Wenzhou in Zhejiang Province is widely regarded as China’s eyewear manufacturing capital, producing a large share of the world’s sunglasses. That concentration matters to buyers: a deep local supply chain for acetate sheet, hinges, lens blanks, plating and packaging means shorter component lead times, easier color and material matching, and a workforce with decades of eyewear-specific skill. LumiShades has manufactured in this ecosystem since 2009, and our vertical integration — in-house injection molding, acetate cutting, CNC milling, lens tinting, decoration and quality control — means no part of your order is quietly subcontracted to a workshop you cannot audit.

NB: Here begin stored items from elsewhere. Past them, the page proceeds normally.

compound & space group & system & method & remark & result \\
\hline
Co2 Mg1 O8 Tc2 & Imm2 & - & r2SCAN+U & - & bulk modulus 141 GPa \\
CsBaBi2 & Pmmm & - & DFT (r2SCAN) & - & formation energy per atom -0.79 eV/atom \\
(11$\bar{2}$6)-oriented As4 Ga4 S1 Zn1 surface & R3m & - & r2SCAN+rVV10 & may be polar & surface energy 1.05 J/m^2 \\
Cd4 O1 Se3 & P$\bar{4}$3m & - & DFT (r2SCAN) & - & modulus of rigidity (G) 14 GPa; Young's modulus of elasticity 38 GPa \\
Al6 Co1 Si2 & P$\bar{6}$2m & - & r2SCAN, with independent particles & - & imaginary part of the film's refractive index at 193 nm 2.52; optical constant n of the film at a wavelength of 193 nm 0.56 \\
(010)-oriented N1 Ti3 Zn1 surface & Cmcm & - & r2SCAN+rVV10 & - & surface energy 2.18 J/m^2 \\
Ce1 Hf3 O8 & P$\bar{1}$ & - & DFT (r2SCAN) & - & lattice thermal conductivity along the a axis at 300 K from the Boltzmann transport equation with r2SCAN 3.34 W m⁻¹ K⁻¹; b-axis lattice thermal conductivity at 300 K from the Boltzmann transport equation with r2SCAN 3.53 W m⁻¹ K⁻¹; κ$_{L}$,c(300 K) from DFT (r2SCAN) + phonon BTE 2.95 W m⁻¹ K⁻¹; Λ at κ$_{cum}$/κ$_{L}$ = 0.5 (r2SCAN phonon BTE, 300 K) 12.9 nm; r2SCAN-BTE orientationally averaged lattice thermal conductivity at 300 K in the isotopically pure limit 3.29 W m⁻¹ K⁻¹; four-phonon (4ph) share of scattering among the phonons responsible for heat transport at 300 K from the Peierls–Boltzmann equation in r2SCAN 7.9 % \\
Sc2 Si1 & Pnma & - & r2SCAN, for the best-conducting or the mean polarisation & above a zero of ε1 at 0.58 eV that is too damped to count & first plasmon energy E$_{p}$ (best-conducting or mean polarisation) 15.10 eV \\
Bi2 Sr1 Te4 & R$\bar{3}$m & - & r2SCAN+rVV10 & - & largest principal value of the r2SCAN BTE lattice thermal conductivity tensor at 300 K 2.38 W m⁻¹ K⁻¹ \\
Al7 Mg6 & R$\bar{3}$m & - & r2SCAN with the coupling to phonons & - & electronic specific heat coefficient γ calculated with r2SCAN 15.36 mJ/(mol K²) \\
N1 Ni2 & P4/mmm & - & r2SCAN+rVV10, for the best-conducting or the mean polarisation & above a zero of ε1 at 1.53 eV that is too damped to count & first plasmon energy E$_{p}$ (best-conducting or mean polarisation) 10.86 eV \\
AlSiTe3 & P-31m & - & r2SCAN+rVV10 & - & formation energy per atom -0.33 eV/atom \\
Ba1 H1 I1 S1 & P6$_{3}$mc & - & r2SCAN+rVV10 & - & theoretical minimum vertical gap between the valence and conduction bands 4.19 eV \\
Bi4 O7 & P$\bar{1}$ & - & Boltzmann equation in the hybrid HSE06 & - & off-diagonal share of the lattice thermal conductivity at 300 K in an HSE06 BTE calculation 50.27 %; highest-to-lowest directional ratio of lattice thermal conductivity κ$_{l}$ at 300 K obtained by solving the BTE with HSE06 1.81; HSE06-BTE phonon thermal conductivity at 300 K, minimised over all directions 0.72 W m⁻¹ K⁻¹; phonon ⟨Γ/ω⟩ at 300 K (HSE06, BTE) 7.67 %; mean phonon thermal conductivity at 300 K from Boltzmann transport with the HSE06 hybrid functional 1.00 W m⁻¹ K⁻¹; directionally averaged HSE06 κ$_{L}$ at 300 K with 20 nm grains 0.862 W m⁻¹ K⁻¹ \\
Dy1 N1 O4 & Pcca & - & r2SCANh & - & static dielectric constant 8.8 \\
Sc5NbN6 & C2/m & - & DFT (r2SCAN) & - & net spin moment 0.00 μ_B/atom \\
CuCo2SiO5 & C2/m & - & r2SCAN+U, with HSE06's ε∞ & - & static dielectric constant 7.9 \\
Ba1 O4 Y2 & Pnma & - & DFT (r2SCAN) & - & bulk modulus 125 GPa \\
Sr4TiN4 & P-1 & - & hybrid DFT (HSE06) & - & theoretical minimum vertical gap between the valence and conduction bands 2.17 eV \\
zinc-blende TlP & - & - & DFT (r2SCAN) & - & net spin moment 0.00 μ_B/atom \\
F1 Mg5 O12 P3 & P6$_{3}$/m & - & DFT (r2SCAN) & - & formation energy per atom -2.89 eV/atom \\
O12 Sr4 Ti1 Zr3 & P4/mmm & - & G0W0 with spin-orbit coupling & - & theoretical energy gap 3.87 eV \\
Bi2AsSe & R-3m & (11-26) surface & r2SCAN+rVV10 & - & surface energy 0.32 J/m^2 \\
Ga2 O1 Sc4 & I4/mmm & - & DFT (r2SCAN) & without scattering by electrons; metallic, and in good metals electrons carry most of the heat; the lattice part leaves out scattering by electrons, so may be too high & lattice thermal conductivity along the a axis at 300 K from the Boltzmann transport equation with r2SCAN 8.39 W m⁻¹ K⁻¹; b-axis lattice thermal conductivity at 300 K from the Boltzmann transport equation with r2SCAN 8.39 W m⁻¹ K⁻¹; κ$_{L}$,c(300 K) from DFT (r2SCAN) + phonon BTE 2.87 W m⁻¹ K⁻¹; r2SCAN-BTE orientationally averaged lattice thermal conductivity at 300 K in the isotopically pure limit 6.60 W m⁻¹ K⁻¹; maximum over directions of the r2SCAN lattice thermal conductivity (LTC) at 300 K 8.39 W m⁻¹ K⁻¹ \\
AgPtO2 & P2/m & - & hybrid DFT (HSE06) & - & net spin moment 0.00 μ_B/atom \\
Al5 C3 N1 & P6$_{3}$/mmc & - & PBEsol, with HSE06's band energies & - & relative contribution of acoustic phonons to the resistivity for conduction electrons, to the nearest 5 per cent 5 %; electron transport relaxation time τ$_{e}$ 57 fs; abs(S) at n$_{e}$ = 10¹⁸ cm⁻³ (same model) 410 uV/K; DOS effective mass m*$_{d}$ of electrons with HSE06 band energies 0.82 m_e; electron weighted mobility μ$_{w}$ (mobility × DOS mass^(3/2)) 200 cm²/Vs \\
Ga2 Mg2 S4 Se1 & P$\bar{3}$m1 & - & Boltzmann equation in r2SCAN+rVV10 & - & relative coherence contribution to the lattice thermal conductivity at 300 K (BTE, r2SCAN) 1.77 %; mean phonon Γ/ω (r2SCAN+vdW, 300 K) 1.5 % \\
Ca1 Cu1 In5 & P4/mmm & - & DFT (r2SCAN) & - & formation energy per atom -0.26 eV/atom \\
Sr4CaO5 & I4/m & - & DFT (r2SCAN) & - & D$_{calc}$ 4.74 g cm⁻³; energy above the convex hull of competing phases 20 meV/atom; crystal binding energy relative to isolated atoms 5.34 eV/atom \\
MgTa2O6 & Pbcn & - & hybrid DFT (HSE06) & - & κ$_{lat}$ (a axis, 300 K, HSE06 BTE) 4.58 W m⁻¹ K⁻¹; lattice thermal conductivity along the b axis at 300 K from the Boltzmann transport equation with HSE06 5.16 W m⁻¹ K⁻¹; lattice part of the thermal conductivity parallel to c at 300 K (Boltzmann transport theory, HSE06 hybrid DFT) 8.17 W m⁻¹ K⁻¹; cutoff MFP giving half of the total lattice thermal conductivity at 300 K by the BTE with the HSE06 hybrid functional 40.8 nm; isotropic average of κ$_{l}$ at 300 K in the absence of isotopic disorder (HSE06 Boltzmann transport calculation) 6.02 W m⁻¹ K⁻¹; relative weight of the four-phonon channel in the scattering of phonons that carry heat, from HSE06-based Boltzmann transport at 300 K 3.0 % \\
As4 Cd2 Ge1 Si1 & I$\bar{4}$ & - & Boltzmann equation in r2SCAN & - & relative coherence contribution to the lattice thermal conductivity at 300 K (BTE, r2SCAN) 1.00 %; ratio of largest to smallest principal lattice thermal conductivity at 300 K from the phonon Boltzmann equation at the r²SCAN level 1.08; r2SCAN BTE phonon thermal conductivity κ$_{ph}$ in the direction of poorest heat conduction at 300 K 6.66 W m⁻¹ K⁻¹; ⟨Γ/ω⟩ (phonon BTE, r2SCAN, 300 K) 1.20 %; avg. lattice thermal conductivity (LTC) at 300 K with the r2SCAN meta-GGA 7 W m⁻¹ K⁻¹ \\
Ba1 Cu2 O2 & I4$_{1}$/amd & - & a fit to the RPA's screening (on r2SCAN's bands) & - & screening wavenumber 1.31 Å⁻¹ \\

For international buyers, that vertical control translates into accountability. When a single factory owns every step, defects are traced and fixed at source rather than bounced between vendors, and your specifications survive intact from first sample to bulk. We back this with 15+ years of experience, shipments to 60+ countries, more than 5 million pairs produced per year and a 98.5% on-time delivery rate. Our certifications — CE EN ISO 12312-1, FDA registration, ANSI Z80.3, AS/NZS 1067, REACH, ISO 9001 and BSCI audit — mean the compliance documentation your market requires already exists. Explore our manufacturing capabilities and quality control process to see how this works in practice.

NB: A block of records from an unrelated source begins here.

r²SCAN predicts that Y3InO6 in Cmc21 (at 300 K) has a phononic part of the thermal conductivity for heat flow along the crystallographic a axis of 3.0 W m⁻¹ K⁻¹, a phonon thermal conductivity along b of 3.1 W m⁻¹ K⁻¹ and a c-axis phonon thermal conductivity k$_{ph}$ of 4.7 W m⁻¹ K⁻¹.
r²SCAN gives foordite (SnNb$_2$O$_6$) (at 300 K) a phononic part of the thermal conductivity of 2.4 W m⁻¹ K⁻¹, a lattice thermal conductivity κ$_l$ in the absence of isotopic disorder of 2.4 W m⁻¹ K⁻¹, a polycrystalline lattice thermal conductivity (100 nm grain size) of 2.0 W m⁻¹ K⁻¹, a lattice thermal diffusivity of 0.95 mm²/s, an isochoric heat capacity per unit volume of 2.48 MJ/(m³ K) and a heat-capacity-weighted mean anharmonic linewidth relative to frequency (%) of 4.1.
r²SCAN predicts that Li16Nb2ON8 in R-3 (at 300 K) has a phononic part of the thermal conductivity of 5.2 W m⁻¹ K⁻¹, a lattice thermal conductivity κ$_l$ in the absence of isotopic disorder of 5.3 W m⁻¹ K⁻¹, a polycrystalline lattice thermal conductivity (100 nm grain size) of 4.1 W m⁻¹ K⁻¹, a lattice thermal diffusivity of 1.7 mm²/s, an isochoric heat capacity per unit volume of 3.07 MJ/(m³ K) and a heat-capacity-weighted mean anharmonic linewidth relative to frequency (%) of 3.3.
r²SCAN gives Li$_2$TiF$_6$ (lithium titanium fluoride) in No. 136 (at 300 K) a phononic part of the thermal conductivity of 2.8 W m⁻¹ K⁻¹, a lattice thermal conductivity κ$_l$ in the absence of isotopic disorder of 2.8 W m⁻¹ K⁻¹, a polycrystalline lattice thermal conductivity (100 nm grain size) of 2.5 W m⁻¹ K⁻¹, a lattice thermal diffusivity of 0.87 mm²/s, an isochoric heat capacity per unit volume of 3.19 MJ/(m³ K) and a heat-capacity-weighted mean anharmonic linewidth relative to frequency (%) of 6.5.
r²SCAN gives Pd$_9$Si$_2$ (palladium silicide) in No. 62 (at 300 K) (remark: metallic, and in good metals electrons carry most of the heat; the lattice part leaves out scattering by electrons, so may be too high) a phononic part of the thermal conductivity for heat flow along the crystallographic a axis of 1.6 W m⁻¹ K⁻¹, a phonon thermal conductivity along b of 1.4 W m⁻¹ K⁻¹ and a c-axis phonon thermal conductivity k$_{ph}$ of 1.2 W m⁻¹ K⁻¹.
r²SCAN gives CuPtF6 in P-1 (at 300 K) a phononic part of the thermal conductivity for heat flow along the crystallographic a axis of 3.1 W m⁻¹ K⁻¹, a phonon thermal conductivity along b of 3.0 W m⁻¹ K⁻¹ and a c-axis phonon thermal conductivity k$_{ph}$ of 3.2 W m⁻¹ K⁻¹.
r²SCAN predicts that Ba$_3$Ru$_2$O$_9$ (barium ruthenium oxide) in No. 167 (at 600 K) has a phononic part of the thermal conductivity of 1.1 W m⁻¹ K⁻¹, a lattice thermal conductivity κ$_l$ in the absence of isotopic disorder of 1.1 W m⁻¹ K⁻¹, a polycrystalline lattice thermal conductivity (100 nm grain size) of 0.96 W m⁻¹ K⁻¹, a lattice thermal diffusivity of 0.40 mm²/s, an isochoric heat capacity per unit volume of 2.72 MJ/(m³ K) and a heat-capacity-weighted mean anharmonic linewidth relative to frequency (%) of 7.3.
r²SCAN gives TlBS2 in R-3m (at 300 K) a phononic part of the thermal conductivity for heat flow along the crystallographic a axis of 1.1 W m⁻¹ K⁻¹, a phonon thermal conductivity along b of 1.1 W m⁻¹ K⁻¹ and a c-axis phonon thermal conductivity k$_{ph}$ of 0.32 W m⁻¹ K⁻¹.
r²SCAN predicts that Tb$_2$Te$_4$O$_{11}$ in No. 15 (at 300 K) has a phononic part of the thermal conductivity for heat flow along the crystallographic a axis of 3.1 W m⁻¹ K⁻¹, a phonon thermal conductivity along b of 2.5 W m⁻¹ K⁻¹ and a c-axis phonon thermal conductivity k$_{ph}$ of 2.3 W m⁻¹ K⁻¹.
r2SCAN+U+rVV10 gives TiCl$_3$ (titanium chloride) in No. 15 (at 300 K) a phononic part of the thermal conductivity of 2.8 W m⁻¹ K⁻¹, a lattice thermal conductivity κ$_l$ in the absence of isotopic disorder of 2.9 W m⁻¹ K⁻¹, a polycrystalline lattice thermal conductivity (100 nm grain size) of 2.3 W m⁻¹ K⁻¹, a lattice thermal diffusivity of 1.8 mm²/s, an isochoric heat capacity per unit volume of 1.57 MJ/(m³ K) and a heat-capacity-weighted mean anharmonic linewidth relative to frequency (%) of 2.1.
r2SCAN+rVV10 gives ordered Mg$_{0.5}$Zn$_{0.5}$Se in No. 122 (at 300 K) a phononic part of the thermal conductivity of 13 W m⁻¹ K⁻¹, a lattice thermal conductivity κ$_l$ in the absence of isotopic disorder of 14 W m⁻¹ K⁻¹, a polycrystalline lattice thermal conductivity (100 nm grain size) of 5.6 W m⁻¹ K⁻¹, a lattice thermal diffusivity of 8.2 mm²/s, an isochoric heat capacity per unit volume of 1.60 MJ/(m³ K) and a heat-capacity-weighted mean anharmonic linewidth relative to frequency (%) of 0.85.
r2SCAN+rVV10 gives Na$_2$AuSb (sodium gold antimonide) in No. 63 (at 300 K) a phononic part of the thermal conductivity of 0.92 W m⁻¹ K⁻¹, a lattice thermal conductivity κ$_l$ in the absence of isotopic disorder of 0.92 W m⁻¹ K⁻¹, a polycrystalline lattice thermal conductivity (100 nm grain size) of 0.72 W m⁻¹ K⁻¹, a lattice thermal diffusivity of 0.58 mm²/s, an isochoric heat capacity per unit volume of 1.60 MJ/(m³ K) and a heat-capacity-weighted mean anharmonic linewidth relative to frequency (%) of 5.8.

Frequently asked questions

Can I mix frame materials in one order, such as acetate fronts with metal temples? Yes. This is common for premium collections. The acetate front is cut and polished separately, and the metal temples are formed and finished as a second component. It adds cost and usually adds 10 or more days to lead time. The hinge interface must be checked for screw fit and alignment before production starts.

Which frame material is easiest for glazing high-wrap prescription lenses? TR90. It tolerates flex during insertion and is the most forgiving for grooved or wrap-style prescription builds. Acetate is less forgiving at high wrap angles because the bridge and front can stress under insertion. Metal can work, but drill-point accuracy and lens edge thickness must be controlled tightly.

Do your frames pass CE EN ISO 12312-1? Yes. TR90, acetate, and metal frames are tested to CE EN ISO 12312-1 for UV protection, visible transmittance category, and basic durability requirements. Batch documentation can include a Declaration of Conformity on request.

What is the minimum order quantity for custom frame colors? TR90 usually starts at 500 pcs per color because mold color changes carry setup cost. Acetate can start lower if the sheet pattern is already available. Metal color changes depend on plating or coating method, but finish changes usually need at least 300 pcs to stay efficient.

How does frame material affect logo attachment? Metal supports laser marking best. TR90 and acetate can take pad print, laser, or metal plates, but bond performance depends on surface prep and finish. For long wear, laser marking on metal is the most durable option. On acetate, printed or plated logos need finish testing before approval.

What is the lead time difference for FDA-registered prescription frames? Lead time is driven more by material and finish than by registration status. Sample production is usually 7-14 days depending on the frame type. Bulk production is generally 25-40 days. Metal runs are often slower because of extra polishing and coating steps.